Now that we have generated all the necessary message catalogs and placed them in the appropriate subdirectories, we are ready to test the localization of the demo script.

$ NLSPATH=/example/locale/%l/%N.cat; export NLSPATH
$ LC_MESSAGES=en_US.utf8; export LC_MESSAGES
$ ./demo
Simple demonstration of  ksh93 message translation
Message locale is: en_US.utf8
Hello
Goodbye
Welcome John Kane
This string should not be translated because it is not in the message catalog

$ LC_MESSAGES=fr_FR.utf8; export LC_MESSAGES
$ ./demo
Simple demonstration of  ksh93 message translation
Message locale is: fr_FR.utf8
Bonjour
Au Revoir
Bienvenu John Kane
This string should not be translated because it is not in the message catalog

$ LC_MESSAGES=it_IT.utf8; export LC_MESSAGES
$ ./demo
Simple demonstration of  ksh93 message translation
Message locale is: it_IT.utf8
Ciao
Addio
Benvenuto John Kane
This string should not be translated because it is not in the message catalog


In the above example I used the LC_MESSAGES environmental variable to indicate to ksh93 which message catalog to use when displaying message strings. This is all that ksh93 actually needs to locate the right message catalog.
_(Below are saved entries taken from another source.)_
Calculated results with some random noise added

[approximate HSE06] monoclinic HfO2, V_Hf-V_O pair (remark: v_Hf–v_O(-4) may not be converged; v_Hf(-4) may not be converged): complex binding energy for total charge -4 = -0.21 eV
[approximate HSE06] wurtzite AlN [P63mc], Li_Al-Sc_Al complex: binding energy (attraction positive) for Li_Al(+1) + Sc_Al(0) → Li_Al–Sc_Al(+1) = -0.35 eV
[approximate HSE06] wurtzite GaN, nearest-neighbor pair of interstitial F and Si substituting for Ga (remark: F_i can rearrange into a lower defect): binding energy for E_F pinned at mid-gap = 0.95 eV
[approximate HSE06] Si-I, 1NN complex of substitutional B on the Si site with the V_Si defect: neutral-state association energy = 1.23 eV
[approximate HSE06] θ-Al2O3, nearest-neighbor pair of magnesium replacing an aluminum atom and substitutional magnesium on the aluminum sublattice: binding energy (positive if they attract) (Mg_Al(-1) + Mg_Al(-1) → Mg_Al–Mg_Al(-2)) = -0.52 eV
[approximate HSE06] 4H-SiC, Be at a Si site paired with Cl at a C site: binding energy for Be_Si(-2) + Cl_C(+2) → Be_Si–Cl_C(0) = 3.81 eV
[approximate HSE06] β-Ga2O3 [C2/m], In substituting for Ga paired with Zn occupying one Ga site at nearest-neighbour distance: binding energy for all-neutral constituents = 0.09 eV
[approximate HSE06] 2H-MoS2 [P63/mmc], Ti on the Mo site paired with the S vacancy: binding energy (positive if they attract) (Fermi level at mid-gap) = 0.25 eV
[approximate HSE06] HfZrO4 [Pc], Sc on Hf's site next to Y on Hf's site, an ordered alloy: binding energy (positive if they attract) (between neutral defects) = 0.78 eV
[approximate HSE06] zircon-type ZrSiO4, Al_Si-N_O complex: binding energy (positive if they attract) (Al_Si(-1) + N_O(0) → Al_Si–N_O(-1)) = -0.36 eV
[approximate HSE06] alpha-quartz SiO2 [P3221], S_O substitution next to a S_O substitution: binding energy of the complex formed via S_O(0) + S_O(+1) → S_O–S_O(+1) = 0.66 eV
[approximate HSE06] diamond-cubic Ge [Fd-3m], S at a Ge site paired with interstitial O: fixed-charge binding energy for S_Ge(+1) + O_i(0) → S_Ge–O_i(+1) = 0.41 eV
[approximate HSE06] hafnon, HfSiO4, Al occupying one Si site adjacent to P at a site normally held by Si: binding energy of the complex formed via Al_Si(-1) + P_Si(+1) → Al_Si–P_Si(0) = 0.03 eV
[approximate HSE06] rhombohedral LaAlO3, Ca_La-Mg_Al complex (remark: the host may rearrange around Ca_La–Mg_Al(+2)): pair binding energy at total charge +2 = 0.39 eV
[approximate HSE06] C [Fd-3m], Mg-on-C substitution immediately neighbouring As occupying one C site: binding energy (attraction positive) for As_C(+1) + Mg_C(0) → As_C–Mg_C(+1) = 2.64 eV
[approximate HSE06] fluorite CaF2, complex of Na at a Ca site and the F vacancy: binding energy for Na_Ca(-1) + v_F(0) → Na_Ca–v_F(-1) = -0.12 eV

These calculated values have been blurred a little, so none is exact

Compound; Space group; System; Method; Remark; Result
c-Si; -; Sb replacing a Si atom next to a Te_Si substitution; approximate HSE06; -; transition level for +2/+1 relative to the VBM 0.18 eV
wurtzite AlN; P63mc; substitutional titanium on the aluminum sublattice beside gallium on the aluminum site; approximate HSE06; -; position of the +1/0 level above the VBM 3.93 eV
α-quartz SiO2; -; P on the Si sublattice paired with a vacancy left by a missing Si atom at nearest-neighbour distance; approximate HSE06; "P_Si–v_Si(-1) has rearranged away from the named sites; the host may rearrange around P_Si–v_Si(-1); P_Si–v_Si(-3) may not be converged"; -1/-3 level relative to the VBM 5.06 eV
tungstenite (WS2); P63/mmc; Cl on S's site next to a vacancy of W; approximate HSE06; -; transition level above valence band (-1/-2) 0.45 eV
rutile (TiO2); -; empty O lattice site as a nearest neighbour of Mg occupying one Ti site; approximate HSE06; sensitive to the host's soft mode; energy of the 0/-1 transition above the valence band top 3.2 eV
monoclinic ZrO2; -; one La atom in place of a host Zr atom in the first coordination shell of Ta on the Zr sublattice; approximate HSE06; the host may rearrange around La_Zr–Ta_Zr(+2); (+2/+1) level measured from the valence band maximum 0.76 eV
4H-SiC; -; Cl atom occupying a C site; approximate HSE06; -; transition level above valence band (+2/+1) 2.65 eV
sapphire (Al2O3); -; 1NN complex of Ti at a site normally held by Al with Ge at a site normally held by Al; approximate HSE06; -; -1/-2 level relative to the VBM 7.18 eV
fluorite CaF2; -; nearest-neighbor pair of a Na atom occupying a Ca site and La on the Ca site; approximate HSE06; -; +1/0 level, VBM-referenced 0.43 eV
crystalline InGaZnO4, with Ga and Zn ordered in rows; -; complex of substitutional Si on the Ga sublattice and interstitial O; approximate HSE06; -; +1/-1 level, VBM-referenced 2.49 eV
zircon-type HfSiO4; -; vacancy on the Hf site next to a H atom at an interstitial site; approximate HSE06; "the host may rearrange around v_Hf–H_i(+2); the host may rearrange around v_Hf–H_i(+1)"; E(+2/+1) − E_VBM 0.64 eV
monoclinic HfO2; -; N_O-V_O complex; approximate HSE06; the host may rearrange around N_O–v_O(+5); position of the +5/+4 level above the VBM 1.6 eV
bulk hexagonal BN; -; B at a N site; approximate HSE06; -; transition level for -1/-2 relative to the VBM 4.4 eV
bixbyite Y2O3; -; complex of the O vacancy and a vacant O site; approximate HSE06; -; E(0/-1) − E_VBM 5.19 eV
3C-GaP; -; O at a P site next to the P vacancy; approximate HSE06; "O_P–v_P(-1) can rearrange into a lower defect; the host may rearrange around O_P–v_P(-1); O_P–v_P(-2) can rearrange into a lower defect; O_P–v_P can rearrange into a lower defect"; ε(-1/-2) above the valence band maximum 2.63 eV
cubic diamond (C); -; Sn_C-H_i pair; approximate HSE06; -; thermodynamic +1/0 level above the valence band 2.46 eV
Estimates for ideal, clean interfaces

Crystal, Theory, Remark, Work of separation [J/m²]
hexagonal TaB2(10-11) with a cubic ZrB12(110) overlayer, ML-estimated r2SCAN+rVV10, -, 3.1
R-3m B13C2(01-12) on Pnma CaTiO3(010), ML-estimated r2SCAN+rVV10, this method failed a lab check: work of separation, 3.4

Estimated by a model fitted to DFT

| formula | method | remark | work of separation [J/m²] |
|---|---|---|---|
| P6/mmm YSi2(10-11) on Pm-3m LuMg(100) | ML-estimated r2SCAN+rVV10 | - | 2.5 |
| ZrPtGe (001)/YF$_3$ (101) interface | ML-estimated r2SCAN+rVV10 | this method failed a lab check: work of separation | 0.9 |
| Ac (110)/YGe$_3$ (010) interface | ML-estimated r2SCAN+rVV10 | - | 2.8 |
| WC (10$\bar{1}$0)/Cr$_3$C$_2$ (100) interface | ML-estimated r2SCAN+rVV10 | - | 5.5 |
| Y$_3$Ge$_5$ (001)/BaZnF$_4$ (010) interface | ML-estimated r2SCAN+rVV10 | this method failed a lab check: work of separation | 0.4 |
| LaRh (010)/Sn (110) interface | ML-estimated r2SCAN+rVV10 | - | 2.1 |
| YbHg (100)/ScPd$_3$ (100) interface | ML-estimated r2SCAN+rVV10 | - | 3.2 |
| Cr$_3$Si (100)/TiO (20$\bar{1}$) interface | ML-estimated r2SCAN+rVV10 | - | 3 |
| LaRu$_2$ (110)/Bi$_2$SiO$_5$ (100) interface | ML-estimated r2SCAN+rVV10 | this method failed a lab check: work of separation | 2.7 |
| Cmcm LaRh(010) on Cmcm V2B3(111) | ML-estimated r2SCAN+rVV10 | - | 2.5 |
| I4/mmm SrGa4(103) on Pm-3m ThTe(100) | ML-estimated r2SCAN+rVV10 | - | 2.4 |
| Gd$_3$BiO$_3$ (100)/RuS$_2$ (100) interface | ML-estimated r2SCAN+rVV10 | - | 1.4 |
| P63/mmc Sr(0001) on P63mc MoN(10-11) | ML-estimated r2SCAN+rVV10 | - | 2.3 |
| CoSi$_2$ (111)/NbSi$_2$ (0001) interface | ML-estimated r2SCAN+rVV10 | - | 3 |
| AlTi$_4$N$_3$ (0001)/ZnSb$_2$O$_6$ (100) interface | ML-estimated r2SCAN+rVV10 | this method failed a lab check: work of separation | 5.5 |
| Tc (0001)/tetragonal PbTiO$_3$ (100) interface | ML-estimated r2SCAN+rVV10 | this method failed a lab check: work of separation | 2 |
Estimated by a model fitted to DFT

| Crystal | Functional | Remark | Result |
|---|---|---|---|
| cubic Rb2O (110) on top of SiO2 (100) (P41212) | ML-predicted r2SCAN+rVV10 | - | work of separation per unit area 3.57 J/m² |
| cubic TbZn (111) on top of hexagonal Zr (10-11) | ML-predicted r2SCAN+rVV10 | - | work of separation per unit area 2.75 J/m² |
| tetragonal Hf2Si (101) on top of cubic Al (100) | ML-predicted r2SCAN+rVV10 | - | work of separation per unit area 2.94 J/m² |
| VN (001) with a CuAu (101) overlayer | ML-predicted r2SCAN+rVV10 | this method has passed no lab check, and failed one on pairs that react | interface separation energy 1.54 J/m² |
| orthorhombic IrGe (001) on top of cubic Ag (100) | ML-predicted r2SCAN+rVV10 | - | work of separation per unit area 2.18 J/m² |
| Aea2 Si2CN4(100) on I4/mmm Ba2HfS4(001) | ML-predicted r2SCAN+rVV10 | - | work of separation per unit area 0.67 J/m² |
| orthorhombic YF3 (010) on top of cubic PbS (100) | ML-predicted r2SCAN+rVV10 | - | work of separation per unit area 0.33 J/m² |
| hexagonal NiAs (10-10) on top of orthorhombic Sr3SiO (100) | ML-predicted r2SCAN+rVV10 | this method failed a lab check: work of separation | work of separation per unit area 1.69 J/m² |
| trigonal IrGe4 (0001) on top of 6H SiC (0001)B | ML-predicted r2SCAN+rVV10 | this method failed a lab check: work of separation | work of separation per unit area 2.99 J/m² |
| cubic TbHg (110) on top of rhombohedral Ni3C (11-23) | ML-predicted r2SCAN+rVV10 | - | work of separation per unit area 3.46 J/m² |
| hexagonal Hf5Ge3 (0001) on top of cubic LaH2 (111) | ML-predicted r2SCAN+rVV10 | - | work of separation per unit area 1.81 J/m² |
| MgCO3 (10−14) with a Sr (001) overlayer | ML-predicted r2SCAN+rVV10 | this method failed a lab check: a work of adhesion's change between two substrates | interface separation energy 0.63 J/m² |
| NiSi2 (111) with an In (101) overlayer | ML-predicted r2SCAN+rVV10 | this method has passed no lab check, and failed one on pairs that react | interface separation energy 1.39 J/m² |
| orthorhombic ZnAs (001) on top of tetragonal ZnF2 (101) | ML-predicted r2SCAN+rVV10 | - | work of separation per unit area 0.65 J/m² |
| cubic Ti3InN (111) on top of cubic LaB6 (111) | ML-predicted r2SCAN+rVV10 | - | work of separation per unit area 3.52 J/m² |
| cubic Ir2P (111) on top of tetragonal TaRu (110) | ML-predicted r2SCAN+rVV10 | - | work of separation per unit area 4.77 J/m² |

In the real world, however, the LANG environmental variable would be set to the appropriate locale instead of just LC_MESSAGES. This can cause unexpected output and errors in your scripts. Consider floating point numbers for example. Do not assume that the decimal point is always a period.

 
$ float pi=3.14159; printf "%.5f\n" pi
3.14159
$ LANG=es_ES.utf8; export LANG
$ locale -k LC_NUMERIC
decimal_point=","
thousands_sep=""
grouping=-1;-1
numeric-decimal-point-wc=44
numeric-thousands-sep-wc=0
numeric-codeset="UTF-8"
$ printf "%.5f\n" pi
3,14159
$ float pi=3.14159; printf "%.5f\n" pi
ksh: 3.14159: arithmetic syntax error
$


When the locale is set to es_ES (Spain), the decimal point is a comma – not a period as in the USA. Note how the assignment float pi=3.14159 fails in the es_ES locale because of the use of a period as the decimal point.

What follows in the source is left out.